The Challenges of Reproducibility and Control
Mark Kampe
$Id: swcontrol.html 9 2007-08-26 20:01:58Z Mark $
1. Introduction
Based on your experience thus far, it is easy to assume that the
major problems in software development are figuring out what changes
need to be made, making them correctly, and testing that they work.
It might, therefore, surprise you to learn how much time and effort
is spent (in larger projects) on processes that are intended to
restrict changes.
The discipline of managing change in software projects is commonly called
Software Configuration Management (SCM). The capabilities
it provides are generally summed up under the two terms
reproducibility and control.
- Reproducibility is the ability to recreate,
at any time,
an exact copy of a program (or other work product) as it
was at any point in its history. There are many reasons
why we might need to do this:
- to reproduce an older (shipped long ago) version of
a program to verify or fix a bug.
- to understand exactly which changes were made when,
and for what reasons in the past.
- to enable us to back-out a change that turns out to
have been bad.
- Control refers to the ability to control
who, is allowed to make what kinds of changes, to which
versions, of which work products, at which times. This
might be important to:
- detect or manage different developers making
conflicting changes to the same, or related, modules.
- ensure that sensitive modules are only updated by
(or with the approval of) designated experts.
- stabilize (reduce the changes being made to) a
program that is about to be released.
The primary activities and tools of Software Configuration Management
fall into the categories of:
- version control
- build automation
- build environment
- change control
The following sections introduce the motivations, capabilities,
tools and techniques in each of these categories. Other readings
will expand on these subjects, providing more in-depth discussions
of issues and practices.
2. Version Control
Imagine that you are the developer responsible for a popular utility.
The latest released version is 3.1, and you are already working on
features that will go into version 3.2. You just got a call from
support that a key customer has encountered a serious bug ... in a
three year old version (2.5).
- You have fixed hundreds of bugs in the last few years,
probably including this one, so your first inclination
is to tell them to get version 3.1 and see if the problem
still happens there. Support immediately tells you that
is not an option:
- The customer is also running a four year old
operating system, and version 3.1 would require
them to upgrade to the next version of the OS.
- There have been many enhancements made to your
utility in the last few years, and it would not
be trivial for existing users to just move over
to the new version.
- The customer has been cognizant of these issues,
and that is why they are paying for a legacy
support contract, which obligates us to maintain
and fix bugs in the version that we originally
sold them (version 2.5).
- You can probably find a test machine, and install an old
OS on it, and then go find a copy of release 2.5 of your
software and install that, and then you can try to reproduce
the bug. If you can reproduce the problem, and fixing it
requires an update to the software, you will have to:
- get the sources to your utility,
as they were three years ago.
- update those sources to fix the bug, and then build
an updated version of the 2.5 product with the new
bug fix.
- re-run all of the old (release 2.5) test suite to
ensure that you did not break anything.
- add new test cases to the old (release 2.5) test suite
to confirm that the reported bug no longer happens.
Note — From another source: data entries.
{"formula": "CuAu(101)/ZnWO4(010) (wolframite type) stack", "xc": "ML-r2SCAN+rVV10", "remark": "this method failed a lab check", "reversible work per unit area to separate the interface into two free surfaces [J/m^2]": 0.71}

Approximate values from a learned model for real and hypothetical materials (not simulated directly)

* Sb2As2OSe2S3 (P2_1, No. 4): ML-r²SCAN Debye temperature from the mean lattice vibrational frequency 360 K
* MnNi2 (P-3m1): ML-r²SCAN Debye temperature from the mean lattice vibrational frequency 391 K
* Li2ZnTiO4 (Pc): ML-r²SCAN Debye temperature from the mean lattice vibrational frequency 749 K
* potassium sulfide (Im-3m, No. 229): ML-r2SCAN+rVV10 Debye temperature from the mean lattice vibrational frequency 245 K
* AlInSr2S5 (P2_1, No. 4): ML-r²SCAN Debye temperature from the mean lattice vibrational frequency 378 K
* HfLu2K2O6 (C2/m, No. 12): ML-r²SCAN Debye temperature from the mean lattice vibrational frequency 556 K
* Ca2V2O7 (P-1): ML-r²SCAN Debye temperature from the mean lattice vibrational frequency 738 K
* iridium triphosphide (Im-3, No. 204): ML-r²SCAN Debye temperature from the mean lattice vibrational frequency 610 K
* FeBiSeO6 (P-1, No. 2): ML-r²SCAN Debye temperature from the mean lattice vibrational frequency 705 K
* Cu6Fe6O17 (P312, No. 149): ML-r²SCAN Debye temperature from the mean lattice vibrational frequency 670 K
* Sr3NF3 (R-3): ML-r²SCAN Debye temperature from the mean lattice vibrational frequency 392 K
* BaCaAg2P2 (P-3m1): ML-r2SCAN+rVV10 Debye temperature from the mean lattice vibrational frequency 279 K
* YBF6 (Fm-3m, No. 225): ML-r²SCAN Debye temperature from the mean lattice vibrational frequency 710 K
* TaAlZn2N4 (Pmn2_1, No. 31): ML-r²SCAN Debye temperature from the mean lattice vibrational frequency 771 K
* Ta2SiB2 (Pmmn): ML-r²SCAN Debye temperature from the mean lattice vibrational frequency 708 K
* CrNaCl4 (Imma, No. 74): ML-r2SCAN+U Debye temperature from the mean lattice vibrational frequency 362 K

- prepare an update (patch) to release 2.5 that contains
the new bug fix.
- Then, if it turns out that the same bug is actually still present
in the current code-base, you will have to repeat all of those
operations in the current (3.2) code base.
This (typical) story is just one illustration of why software projects need
version control tools. There are a myriad of situations that require us
to be able to go back to previous versions of the code, whether to
- investigate problems old versions
- study the detailed history of the code in order to
understand how it got to be the way it is.
- back-out changes that no longer make sense.
2.1 Capabilities of a Version Control System
A version control system is a sort of database. It may be as simple as
an archival system for named object versions, a tool for tracking
changes to text files, or it may actually be implemented on top of
a relational database. It may be capable of handling only textual
data (e.g. SCCS, CVS) or it may be capable of arbitrary files
(e.g. svn). There are, however, a few basic capabilities that
almost all version control systems have in common:
Any Version can be Recovered at Any Time
Given a change transaction ID, it is possible to recover, at any time,
the affected file, as it was at the time that change was made. This
is the primary capability of any version control system.
All Changes are Tracked
Whenever any change is made to any object, a record is made of:
- a unique change transaction ID
- the time and date when the change was made
- the human being who ordered the change
- a textual explanation for the change
This
- gives us a handle on every change.
- helps us understand (after the fact) why each change was made.
- tells us who to talk to if we need more information about
the change.
- enables us to prepare reports of all of the changes that
have been made or incorporated into a product.
Extracted Objects can be Versioned
If we have the ability to reconstruct any file as it was at any point
in time, how can we tell what version of a file we are looking at now?
Just as some copiers and fax machines have the ability to automatically
label every output page with information about when it was printed,
most version control systems have a means of automatically putting
identification information into every extracted file.
Most of these mechanisms involve some sort of macro expansion capability,
where:
- uses of specialized macros or keywords are placed in the file
before it is checked in to the version control system.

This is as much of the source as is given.